A Lovely Little Book

Josie Leavitt - May 17, 2010

I love wordless books. I think they work for kids of all ages. The freedom to create your own story each time you “read” is liberating and fun. Every picture can be pored over to see new details.
I can happily add a new book to my list of favorites: The Chicken Thief by Beatrice Rodriguez.  This book is delightful in every way. Foxes and chickens don’t get along, as we all know, as do Chicken’s friends Bear, Rabbitt and Rooster. So, when a sly fox comes and steals Chicken, her friends leap to save her.
As Fox runs off with Chicken, the gang leaps to follow, with all the animal friends on Bear’s shoulders. The scene goes into nighttime with the friends tired and despairing. But what they can’t see is Fox cuddling a sleepy Chicken in a tree. The friends continue their dogged pursuit of Fox, always working together to save their friend.
One of my favorite pages is when Bear gets stuck in a foxhole, and we see Fox and Chicken snug in a different hole playing chess.
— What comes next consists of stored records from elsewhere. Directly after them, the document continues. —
O 5.123 0.506 12.649
Ga 2.195 6.898 12.577
Ga 8.089 9.131 12.589
Zn 0.397 9.368 12.802

A periodic cell (Ga36In12O97Zn24), relaxed in HSE06:
169
Lattice="12.9185 0 0 0 12.9185 0 0 0 12.9185" pbc="T T T"
O 2.482 2.276 0.052
Ga 10.369 4.857 0.263
O 10.741 11.869 0.272
O 2.104 5.183 0.37
Zn 4.76 8.821 0.481
O 6.605 3.113 0.613
O 4.591 10.881 0.692
O 6.992 12.093 0.679
Zn 6.717 1.224 0.773
Ga 11.235 1.883 0.818
Zn 7.433 6.255 0.806
O 1.317 7.921 0.881
O 11.556 3.684 1.116
O 0.574 10.827 1.148
O 11.485 8.105 1.244
In 2.607 11.332 1.191
In 8.917 11.786 1.246
O 8.739 0.991 1.254
O 5.481 5.542 1.424
O 9.214 5.601 1.42
O 8.585 9.672 1.385
O 12.548 0.802 1.52
Ga 12.098 11.935 1.487
Zn 1.485 1.62 1.677
O 9.742 1.763 1.93
Ga 5.624 11.97 1.912
Ga 5.616 3.839 2
Ga 0.037 7.384 2.084
O 2.546 0.143 2.336
Zn 10.291 9.169 2.322
In 2.293 4.784 2.406
O 7.273 7.289 2.408
O 4.758 8.371 2.355
O 5.926 0.794 2.602
O 1.014 3.192 2.706
O 3.951 3.366 2.729
Ga 12.305 4.034 2.803
O 0.162 5.708 2.771
Ga 5.329 6.71 2.837
Zn 6.949 9.12 2.776
O 11.426 10.823 2.9
O 2.572 10.222 2.986
Zn 8.957 6.483 3.162
Zn 2.88 8.249 3.243
O 5.924 10.754 3.232
O 8.725 11.716 3.337
O 3.276 6.276 3.414
O 6.683 3.636 3.513
O 0.601 8.352 3.546
Zn 0.61 10.292 3.476
O 9.929 8.064 3.837
Ga 6.681 1.804 3.958
Zn 10.001 1.889 3.968
O 11.064 3.596 4.09
Ga 2.384 12.738 4.144
Zn 4.182 10.358 4.215
Ga 10.308 11.613 4.19
Ga 3.731 2.653 4.432
O 11.082 0.287 4.55
O 5.906 6.312 4.535
Zn 7.29 11.237 4.556
O 0.763 11.936 4.597
O 8.278 1.613 4.772
O 8.796 5.333 4.768
O 2.33 1.509 4.854
O 7.374 9.189 4.884
O 3.876 12.076 4.901
Ga 7.001 4.875 4.966
O 3.908 8.659 5.048
Zn 0.011 7.386 5.08
O 5.298 1.917 5.221
Ga 9.155 8.833 5.285
Ga 10.454 4.787 5.438
Zn 3.251 5.746 5.377
Ga 12.551 0.024 5.642
O 3.064 3.876 5.615
O 9.916 10.535 5.628
O 11.686 6.102 5.894
In 5.775 8.055 5.89
O 1.544 6.652 6.132
O 6.757 12.234 6.075
Zn 4.782 0.128 6.224
O 12.609 8.922 6.35
Zn 8.027 0.808 6.518
O 12.73 1.577 6.515
O 6.285 4.285 6.521
In 1.834 2.445 6.721
O 4.219 6.687 6.81
In 2.761 8.183 6.84
O 9.442 8.006 6.878
O 10.348 3.88 7.041
O 2.311 10.223 7.004
O 9.784 0.333 7.157
Ga 5.472 2.76 7.156
Zn 0.316 5.545 7.205
O 6.923 6.938 7.207
O 3.889 1.637 7.348
Ga 0.537 10.201 7.346
O 12.45 11.8 7.289
O 5.505 9.655 7.375
In 11.377 7.891 7.645
Ga 6.436 11.218 7.605
In 10.136 11.278 7.606
In 10.858 1.997 7.661
O 6.858 1.684 7.849
O 0.815 3.856 7.842
In 5.49 5.755 8.119
O 4.896 12.226 8.133
Ga 8.269 7.547 8.221
O 8.102 11.066 8.349
Zn 10.55 5.051 8.619
In 3.863 10.404 8.614
O 1.64 1.423 8.723
O 4.902 3.844 8.651
O 12.178 6.348 8.705
O 10.715 9.586 8.656
Zn 0.193 0.087 8.792
Ga 3.4 0.645 8.866
O 3.059 8.474 8.956
O 9.13 6.187 9.138
O 0.361 9.474 9.103
O 12.011 1.605 9.357
O 9.32 2.188 9.419
Ga 0.418 2.955 9.407
O 2.616 11.928 9.437
Ga 7.587 1.624 9.537
O 7.728 8.395 9.765
O 5.451 6.82 9.941
O 11.547 4.034 9.961
O 10.314 11.689 10.03
Ga 1.644 8.516 10.085
Ga 11.741 10.203 10.061
Ga 8.495 11.485 10.099
Ga 4.911 3.145 10.312
O 7.357 0.008 10.409
O 3.945 1.562 10.396
Ga 5.997 8.533 10.405
O 5.248 10.242 10.355
O 12.816 11.816 10.501
Zn 12.73 5.587 10.618
Ga 10.452 2.776 10.721
O 6.726 2.858 10.671
O 1.123 3.938 10.785
Zn 8.289 6.666 10.781
Ga 1.676 11.497 10.94
O 1.212 6.984 10.995
Zn 11.218 12.69 11.418
O 4.151 4.264 11.518
O 1.86 9.762 11.481
O 11.797 9.147 11.583
O 7.986 10.687 11.64
Zn 5.046 6.03 11.707
In 5.984 11.697 11.727
O 7.092 5.579 11.927
O 11.084 1.585 11.966
O 9.36 3.766 11.999
Ga 2.409 3.857 12.048
Ga 3.485 0.999 12.145
Ga 7.502 3.789 12.076
O 11.443 5.986 12.162
O 9.17 7.735 12.189
O 6.395 8.475 12.315
O 2.35 12.477 12.309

Yes, these two are destined to be good friends. The art is touchingly soft without being cloying. When Bear turns himself into a boat to follow Fox on the ocean, it’s laugh-out-loud funny.
Finally, the friends meet up with Fox and Chicken in Fox’s house. Bear has club at the ready to clobber Fox, but when Chicken explains that Fox has become a friend, Bear heaves a sign of relief and all share a meal. An animal misunderstanding resolved!
This book deals with friendship in some really great ways that young children will understand and appreciate. Unlikely friendships are celebrated, the message of working together is dealt with nicely, and loyal friends are revered. And it all works. All the notes ring true and I’ve been happily handselling this book since it came in last week.

2 thoughts on “A Lovely Little Book

  1. Maggie

    Thanks for the suggestion. I will order it for the library! In an Every Child Ready to Read workshop I learned that wordless books are good for parents who have problems reading to share with their children. They can create excitement about reading and books so their children want to learn how to read.